I once saw the legendary actor Richard Burton in person, a few years before his untimely death. I was leaving a Manhattan restaurant after lunch and saw him sitting with a small group. I strained to hear his famous speaking voice, but he said nothing.

Burton’s 1964 Broadway performance as Hamlet has finally been released on video. It was a sensation at the time; his celebrity had peaked during his scandalous affair with Elizabeth Taylor, which got roughly the combined publicity of the Kennedy assassinations and 9/11. “Liz and Dick,” as the press called them, had met during the filming of the mega-epic Cleopatra, now nearly forgotten.

I followed the story, but I was more interested in Dick than in Liz.
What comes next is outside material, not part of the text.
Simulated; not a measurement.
{"formula": "Sr2BiGaSe5", "space_group": "Cmc2_1", "property": "spontaneous polarisation and its reversal", "method": {"name": "r²SCAN+rVV10, with a search for a non-polar structure from which the Berry phase could be followed, at 0 K", "program": "The DFT code, with our own scripts for that search", "known_error": "In our tests on eight crystals a second program repeated the reference's energy within about 4 meV per atom, but those references all had sound paths to their crystals, and lay less than 200 meV per atom above them."}, "notes": ["The reference was relaxed with its symmetry held, and is given with its own axes, origin and order of sites.", "The search went on to far references, which take a large shear, or a shift of over 1.2 Å for some atom or 0.56 Å as a root mean square.", "Of three far references that were found, DFT was given only the two that a learned potential, PET-OMat, chose after relaxing each itself. No value here is the potential's.", "References were sought only in the crystal's primitive cell. An antipolar order that needs a larger cell wasn't tried, and could lie far lower, even below the crystal.", "The values leave out spin–orbit coupling."], "caution": "Some of these results are doubtful; see the notes after them.", "values": {"spontaneous_polarisation_μC_per_cm2": null, "switching_barrier_upper_bound_meV_per_atom": null, "polar_well_depth_upper_bound_meV_per_atom": null, "ideal_switching_field_upper_bound_MV_per_cm": null, "reference_energy_above_the_crystal_meV_per_atom": 149, "reference_structure": {"space_group": "Cmcm", "cell": {"a": 4.291, "b": 19.811, "c": 11.728}, "sites": [["Sr", "8f", 0, 0.4022, 0.0543], ["Bi", "4c", 0, 0.7335, 0.25], ["Ga", "4c", 0, 0.1021, 0.25], ["Se", "4a", 0, 0, 0], ["Se", "4c", 0, 0.5433, 0.25], ["Se", "4c", 0, 0.867, 0.25], ["Se", "8f", 0, 0.1903, 0.092]]}}, "structure": {"cell": {"a": 4.112, "b": 18.497, "c": 12.893}, "sites": [["Sr", "4a", 0, 0.1138, 0], ["Sr", "4a", 0, 0.1237, 0.3557], ["Bi", "4a", 0, 0.2059, 0.6526], ["Ga", "4a", 0, 0.4455, 0.2597], ["Se", "4a", 0, 0.0331, 0.6555], ["Se", "4a", 0, 0.2874, 0.9982], ["Se", "4a", 0, 0.3199, 0.319], ["Se", "4a", 0, 0.3537, 0.6763], ["Se", "4a", 0, 0.4941, 0.9209]], "relaxed_in": "r²SCAN+rVV10", "starting_structure": "a calculated one from the Alexandria database"}, "ground_state": {"method": "r²SCAN+rVV10", "program": "dft", "energy_above_hull_meV_per_atom": 1, "magnetic_order": "none"}, "notes_on_the_results": {"notes": ["No polarisation or barrier is given. The reference is a non-polar structure halfway to the reversed crystal, but it has no gap, or one under 0.15 eV, in r²SCAN+rVV10 (whose gaps are usually too narrow). Each atom is taken straight to a nearby place of its kind in the reversed copy, so routes on which a group turns far, and most on which layers slide, aren't tried.", "With no path to it, a reference this high says little of how firmly the crystal is polar, and no depth is given for the polar well.", "A far one, in space group C2/c, lies 257 meV per atom above the crystal. It gives no polarisation, since it has no gap, or one under 0.15 eV, in r²SCAN+rVV10 (whose gaps are usually too narrow).", "A far one, in space group C2/c, lies 352 meV per atom above the crystal. It gives no polarisation, since it has no gap, or one under 0.15 eV, in r²SCAN+rVV10 (whose gaps are usually too narrow).", "The remaining notes are on the crystal's structure and ground state.", "Spin–orbit coupling narrows the gap in r²SCAN+rVV10 little, if at all. In our tests on such compounds of Pb, Bi or Po, that gap was typically 20 to 30% narrower than HSE06's, which may itself be too wide."]}, "run_times": {"this_property": ["r²SCAN+rVV10 relaxation, 6 runs (18 atoms): from 24 s (20 k-points, 12 steps) to 59 s (80 k-points, 9 steps) on 16 vCPUs (AMD EPYC), summing to 3.7 min.", "r²SCAN+rVV10 single point, 3 runs (18 atoms): from 22 s (240 k-points) to 31 s (192 k-points) on 16 vCPUs (AMD EPYC), summing to 83 s.", "The learned potential PET-OMat, screening of polarisation-switching paths (18 atoms, 3 paths): 25 s on 4 vCPUs (Intel Xeon).", "Together these used 84 vCPU-minutes."]}}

"times": "2/3", "rev-vdW-DF2": [6.45, 6.45, -48.6, -36.8, -28.6], "r²SCAN+rVV10": [6.96, 6.96, -54.1, -41.3, -32.4], "optB88-vdW": [6.35, 6.35, -47.6, -36.0, -27.8], "RPBE": [4.37, 4.37, -26.4, -18.5, -13.0], "log10_prefactor": 19.9}, {"step": "MoO2* → MoO* + O*", "times": "1/3", "rev-vdW-DF2": [0.12, 0.96, 3.1, 4.9, 6.2], "r²SCAN+rVV10": [0.07, 0.96, 3.2, 4.9, 6.2], "optB88-vdW": [0.12, 0.91, 3.6, 5.3, 6.5], "RPBE": [0.03, 0.9, 3.7, 5.4, 6.6], "bonds_at_the_saddle": "Mo–O 2.34 Å", "log10_prefactor": 13.3}, {"step": "MoO* → Mo(s) + O*, as at a kink, with no saddle by assumption", "times": "1/3", "values": "as above"}]}, "by_thermodynamics": {"about": "Each reactant's most favourable overall reaction by itself or with the film, whatever its rate, among the calculated solids and this network's gases, by rev-vdW-DF2's free energy at 300 °C.", "MoO2Cl2": {"reaction": "Mo(s) + MoO2Cl2(g) → MoCl2(s) + MoO2(s)", "electronic energy, and free energy at 200, 300 and 400 °C with each gas at 1 bar, in eV": {"rev-vdW-DF2": [-2.43, -1.24, -1.0, -0.77], "r²SCAN+rVV10": [-2.87, -1.68, -1.44, -1.21], "optB88-vdW": [-2.7, -1.51, -1.27, -1.04], "RPBE": [-0.61, 0.58, 0.81, 1.04]}, "agreement": "The functionals disagree on the sign at 300 °C, where they differ by up to 2.25 eV, or 199% of its mean size."}, "N2H4": {"reaction": "4 Mo(s) + N2H4(g) → 2 Mo2N(s) + 2 H2(g)", "electronic energy, and free energy at 200, 300 and 400 °C with each gas at 1 bar, in eV": {"rev-vdW-DF2": [-2.49, -3.43, -3.52, -3.62], "r²SCAN+rVV10": [-2.29, -3.23, -3.32, -3.42], "optB88-vdW": [-2.59, -3.53, -3.63, -3.73], "RPBE": [-1.28, -2.22, -2.32, -2.42]}, "agreement": "The functionals agree on the sign at 300 °C, where they differ by up to 1.31 eV, or 41% of its mean size."}}, "decomposition_in_the_gas": {"method": "Single points in Gaussian bases in our DFT code, on PBE0-D3(BJ) structures, for the single steps that a search with the learned potential OrbMol-v2 found likeliest. Saddles have transition-state theory's rates, and bonds that break without one a ceiling, from rejoining at every collision. The rates are for 10 Pa of the vapour in 100 Pa of N2, and are forward ones alone, so less is lost where the products rejoin. Surfaces, chains and routes of several steps aren't counted, and can be far faster. Against 5 measured rates of silanes' and aluminium alkyls' eliminations at high pressure, the rates were off by a mean factor of 18.1 in ωB97M-V, 19.8 in PBE0-D3(BJ) and 86.0 in r²SCAN-D4. As free-energy barriers, in ωB97M-V, 8 differences between them of over 0.2 eV (0.68 on average) were 29% off, and 100% had the right sign. So ωB97M-V missed our pass mark (tenfold, with differences under 50% off and 85% right in sign). No transition metal's rate was checked, nor the slowing at low pressure. These rates aren't in the simulation.", "MoO2Cl2": {"fastest_at_400_°C": "MoO2Cl2 → MoO2Cl + Cl", "log10 of a ceiling on the calculated channels' forward rate per second at 200, 300 and 400 °C": {"ωB97M-V": [-27.8, -20.4, -15.4], "PBE0-D3(BJ)": [-28.8, -21.3, -16.1], "r²SCAN-D4": [-30.6, -22.7, -17.2], "ωB97M(2)": [-29.0, -21.4, -16.2], "CCSD(T)": [-27.8, -20.5, -15.4]}}, "N2H4": {"fastest_at_400_°C": "N2H4 → 2 NH2", "doubts": ["The total lacks N2H4 → NHNH + H2, which has no rate but may be faster."], "log10 of a ceiling on the calculated channels' forward rate per second at 200, 300 and 400 °C": {"ωB97M-V": [-16.7, -11.6, -8.0], "PBE0-D3(BJ)": [-16.1, -11.1, -7.6], "r²SCAN-D4": [-13.5, -9.0, -5.9], "ωB97M(2)": [-16.8, -11.7, -8.1], "CCSD(T)": [-15.6, -10.7, -7.3]}}}}, "simulated_growth": {"about": "Simulated every 25 °C. Growth is the metal's atoms a nm² in the last cycle, and counts from 0.15. It's unlimited, as in chemical vapour deposition, if it's over 30 or if a dose of the precursor by itself still deposits over a quarter as much after 200 to 1,600 s of it, on the shared steps, which lack any traps that this cycle's add. That deposit may then still be changing, by tenfold or more. What one reactant deposits otherwise is named at about that share, and etching is a net loss of the metal. Such rates assume an endless supply of gas. Self-limited growth needn't be saturated, since the cycle may clear the residues that stop a reactant by itself: in one such cycle, a tenfold dose of Al(CH3)3 gave 2 to 7 times as much Al at 300 to 500 °C. A window is where growth is self-limited, the metal's share of the deposit is within 9 at.% of the film's, the precursor doesn't go on depositing with its residues, and no foreign solid is named. One is named only if it's favoured at the end of every dose (in unlimited growth, of the precursor's), among the elements and the incomplete set of compounds, nearly all binary, that were calculated. The face also has to hold over one atom a nm² of each of its foreign elements, even if only in whole ligands, so a solid may be favoured within a window too. Of several, the one that gains most for each of its atoms is named, though another may be more stable. That test can rest on a trace of adatoms, whose chemical potential is numerically unsure by 0.3 eV or more, and which may be far too few for that solid to grow. All four functionals put every checked deposition from a halide, a carbonyl or RuO4 too far uphill, by about half of its enthalpy's mean size, so a lack of growth, or etching, may be false even where they agree.", "doubt": "In the model all sites are alike, and each fragment and top has the best place that was found, so on this face every site can act as the step's edge, and the terraces have no paths of their own. Near or below the simulated amounts of N* and O*, DFT's layers rebuild the face or react, so their saturation is unsure, and a real face may go on reacting.", "rev-vdW-DF2": {"outcomes": {"50 to 225 °C": "no growth of Mo, with solid MoN favoured", "250 to 600 °C": "no growth of Mo, with solid MoO2 favoured", "625 to 650 °C": "etching, with solid MoO2 favoured"}, "°C": [100, 150, 200, 250, 300, 350, 400], "Mo in a cycle": [0, 0, 0, 0, 0, 0, 0], "Mo from the precursor alone": [0, 0, 0.024, 0, 0, 0, 0], "still_changing_in_the_last_cycle": "50 and 150 to 175 °C", "at_400_°C_where_the_cycles_give_no_growth": {"left_on_each_nm2": {"O*": 16, "N*": 7.5}, "most_limiting_step": "The face is still slowly filling with O, of which the doses remove less than they bring."}}, "r²SCAN+rVV10": {"outcomes": {"50 to 225 °C": "no growth of Mo, with solid MoN favoured", "250 to 650 °C": "no growth of Mo, with solid MoO2 favoured"}, "°C": [100, 150, 200, 250, 300, 350, 400], "Mo in a cycle": [0, 0, 0, 0, 0, 0, 0], "Mo from the precursor alone": [0, 0, 0.024, 0.02, 0, 0, 0], "the same if its residues can form solids": [0, 0.1, 0.055, 0.025, 0, 0, 0], "still_changing_in_the_last_cycle": "75 and 175 to 200 °C", "at_400_°C_where_the_cycles_give_no_growth": {"left_on_each_nm2": {"O*": 17, "N*": 7.7}}}, "optB88-vdW": {"outcomes": {"50 to 200 °C": "no growth of Mo, with solid MoN favoured", "225 to 575 °C": "no growth of Mo, with solid MoO2 favoured", "600 to 650 °C": "etching, with solid MoO2 favoured"}, "°C": [100, 150, 200, 250, 300, 350, 400], "Mo in a cycle": [0, 0, 0, 0, 0, 0, 0], "Mo from the precursor alone": [0, 0, 0.014, 0, 0, 0, 0], "the same if its residues can form solids": [0, 0.071, 0.0097, 0.011, 0, 0, 0], "still_changing_in_the_last_cycle": "50 and 150 to 175 °C", "at_400_°C_where_the_cycles_give_no_growth": {"left_on_each_nm2": {"O*": 17, "N*": 7.4}, "most_limiting_step": "The face is still slowly filling with O, of which the doses remove less than they bring."}}, "RPBE": {"outcomes": {"50 to 125 °C": "no growth of Mo", "150 °C": "no growth of Mo, with solid MoO2 favoured", "175 to 450 °C": "no growth of Mo", "475 to 650 °C": "etching"}, "°C": [100, 150, 200, 250, 300, 350, 400], "Mo in a cycle": [0, 0, 0, 0, 0, 0, -0.023], "Mo from the precursor alone": [0, 0, 0, 0, 0, 0, -0.023], "at_400_°C_where_the_cycles_give_no_growth": {"left_on_each_nm2": {"N*": 5.4, "MoO3*": 3.4, "O*": 2.3}}}, "rev-vdW-DF2, if every adsorbate crowds every other": {"50 to 125 °C": "no growth of Mo, with solid MoO2 favoured", "150 to 225 °C": "no growth of Mo, with solid MoN favoured", "250 to 600 °C": "no growth of Mo, with solid MoO2 favoured", "625 to 650 °C": "etching, with solid MoO2 favoured"}, "rev-vdW-DF2, if a metal atom can join or leave the film with one halogen, as at a kink": {"50 to 225 °C": "no growth of Mo, with solid MoN favoured", "250 to 600 °C": "no growth of Mo, with solid MoO2 favoured", "625 to 650 °C": "etching, with solid MoO2 favoured"}}, "one_simulated_cycle":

In fact I wished he’d dump her and go back to Shakespeare and, if necessary, his wife. So I was enthralled when he played Hamlet on Broadway.
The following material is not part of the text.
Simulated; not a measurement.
{"formula": "SrNi2Pt3", "space_group": "P6/mmm", "property": "electric field gradients and quadrupole couplings", "method": {"name": "r²SCAN", "program": "our DFT code", "known_error": "In our tests on 74 crystals, none a known magnet or with a U, 83 quadrupole couplings lay typically 10% from the measured ones, but small ones can be far off, and in four salts with nearly degenerate d orbitals Fe's Mössbauer splittings were mostly 1.6 to 3 times too large."}, "notes": ["The gradients are for atoms at rest. Vzz is the tensor's principal value of largest size. A coupling is the size of eQVzz/h, for the isotope's tabulated quadrupole moment Q (Stone, IAEA, INDC(NDS)-0833, 2021). The gradients are calculated with harder PAW data than usual, which can change the gradients at elements other than Pt by about a tenth.", "Spin–orbit coupling is left out, which can move the gradients at and beside Pt. In our tests it moved some heavy elements' by next to nothing, and Bi's in Bi₂Se₃ by over half.", "The gradient at Pt is what is left of large parts that cancel. In our repeats of gradients over 0.3 × 10²¹ V/m² that passed our other checks, our DFT code's and VASP's sizes differed by over a quarter at 3 of 36 sites of Pd and 12 of 55 of Pt.", "The gradient at Ni is less sure than the known error says. In our repeats of gradients over 0.3 × 10²¹ V/m² that passed our other checks, our DFT code's and VASP's sizes differed by over a quarter at 17 of 48 sites of Ni and 12 of 44 of Ir, against 4% of all others.", "The gradients are those of the magnetic state, whose order, uneven filling of the orbitals or slight distortion can give a site a gradient or an asymmetry that the structure's symmetry forbids. Where it makes a site's atoms differ, the largest is given. An NQR line leaves out the hyperfine field of that order, which would split it."], "caution": "Some of these results are doubtful; see the notes after them.", "values": {"sites": {"Sr": {"Vzz_1e21_V_per_m2": 3.62, "asymmetry": 0.0, "isotope": "87Sr", "quadrupole_coupling_size_MHz": 26.7, "highest_NQR_line_MHz": 4.45}, "Ni": {"Vzz_1e21_V_per_m2": 3.04, "asymmetry": 0.0, "isotope": "61Ni", "quadrupole_coupling_size_MHz": 11.9, "highest_NQR_line_MHz": 5.95}}}, "structure": {"cell": {"a": 5.394, "c": 4.026}, "sites": [["Sr", "1a", 0, 0, 0], ["Ni", "2c", "1/3", "2/3", 0], ["Pt", "3g", 0.5, 0, 0.5]], "relaxed_in": "r²SCAN", "starting_structure": "a calculated one from the Alexandria database"}, "ground_state": {"method": "r²SCAN", "program": "our DFT code", "energy_above_hull_meV_per_atom": 23, "magnetic_order": "antiferromagnetic"}, "notes_on_the_results": {"notes": ["At Pt, a coarser mesh of k-points changes the gradient by 5%.", "By Löwdin's projections, Pt's d orbitals hold 9.00 electrons, and dxy + dx²−y² − (dxz + dyz)/2 − dz² is +0.18, with z along the axis of Vzz. These counts move charge from anions to cations, so they compare only between sites with like neighbours, and to about 0.03 electron. A positive imbalance makes Vzz more positive, but uneven p orbitals, which aren't counted, often outweigh it.", "At Sr and Ni, a coarser mesh of k-points may change the gradient by up to a quarter, or by 0.04 × 10²¹ V/m² where it is small.", "The remaining notes are on the crystal's structure and ground state.", "Only some starts reach its moments, and DFT often gives such a metal moments that the real one lacks, so this one's may not be real."]}, "run_times": {"this_property": ["Our DFT code, r²SCAN single point with electric field gradients, 2 runs (12 atoms, spin-polarised, 800 eV cutoff): 46 s (486 k-points) and 1.7 min (1,152 k-points) on 16 vCPUs (AMD EPYC).", "Our DFT code, r²SCAN single point (12 atoms, 486 k-points, spin-polarised): 29 s on 16 vCPUs (AMD EPYC).", "Together these used 47 vCPU-minutes."]}}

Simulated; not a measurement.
{"film": "Mo", "face": "Mo(110)", "precursor": "MoOF4", "co_reactants": ["NH3"], "about": "A calculated cycle of thermal atomic layer deposition (ALD), in growth on one face of the film itself, so it says nothing of nucleation on another material. Its values are calculated, and use a measurement only where they say so. The precursor and the process may never have been tried, and volatility wasn't calculated. * marks an adsorbed species, (g) a gas and (s) a solid. Formulas show which atoms are joined, and no multiple bonds.", "caveat": "In rev-vdW-DF2's tests of this slab with Cl, CO and an adatom, a finer k-mesh than the energies' moved an energy of adsorption by up to 0.03 eV (1.5%), a wider cell (where the site was the same) by 0.02 eV (0.8%), and more held layers by 0.02 eV (0.9%), where the percentages are of those energies' mean size.", "series": ["Thermal ALD on Mo(110) with NH3, in which the metal's precursor changes", "Thermal ALD on Mo(110) from MoOF4, in which the co-reactant changes", "Thermal ALD from MoOF4 and NH3, in which the film or its face changes"], "conditions": "MoOF4 at 10 Pa for 2 s, then NH3 at 100 Pa for 10 s, each followed by 5 s in vacuum.", "method": {"slab": "The slab was cut from the crystal at rev-vdW-DF2's lattice (a = 3.149 Å), and is 6.7 Å thick, with its lowest 50% of atoms held.", "dft": "Plane-wave PAW DFT in our DFT code. Each adsorbed fragment and each step was calculated alone on a slab about 11 to 14 Å wide. Learned potentials proposed poses and paths, and rev-vdW-DF2 gave the structures and the adsorbates' harmonic vibrations. r²SCAN+rVV10, optB88-vdW and RPBE are single points on those. optB88-vdW is close kin to rev-vdW-DF2, so their agreement shows little. RPBE has no dispersion, and can leave a molecule unbound on those structures, which acts as a false barrier to its landing, so its kinetics means little for bulky precursors.",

As a high-school boy in Michigan, I didn’t expect to see it; but it was shown for one night only at movie theaters across the United States on closed-circuit television, so I saw it in Ann Arbor. This, the public was told, would be our only chance to see it, forever; the tape would be destroyed. Home video was still undreamed of. But lo, here it is at last, available to everyone.

It was a curious production. The actors wore street clothes instead of period costumes. The conceit was that Hamlet can never receive a definitive performance, but can only be eternally rehearsed, so it was performed as a rehearsal. I supposed it saved the producers a lot of money.

My impression at the time was one of disappointment. The conceit didn’t work. Shakespeare demands pageantry.

[Breaker quote: Recalling a great talent wasted]Having seen the video, I feel even more disappointed. Yet the Burton Hamlet remains an interesting period piece. If nothing else, it tells you what kind of cultural fraud could be perpetrated in 1964.

The cast was all wrong. Apart from Hume Cronyn’s Polonius, none of the other characters had any distinction. Most were played by Americans with no feeling for Shakespeare’s verse.

This forced Burton to carry the play all by himself. He was acting as if in a vacuum. You can still sense his riveting stage presence on the video, but he seems to overwhelm the other actors rather than interact with them.

As a result he appears less Hamlet than just hammy. He was already too old for the young prince, too commandingly virile to reflect the role’s perplexities. This Hamlet never hesitates. He is a man of action, not meditation.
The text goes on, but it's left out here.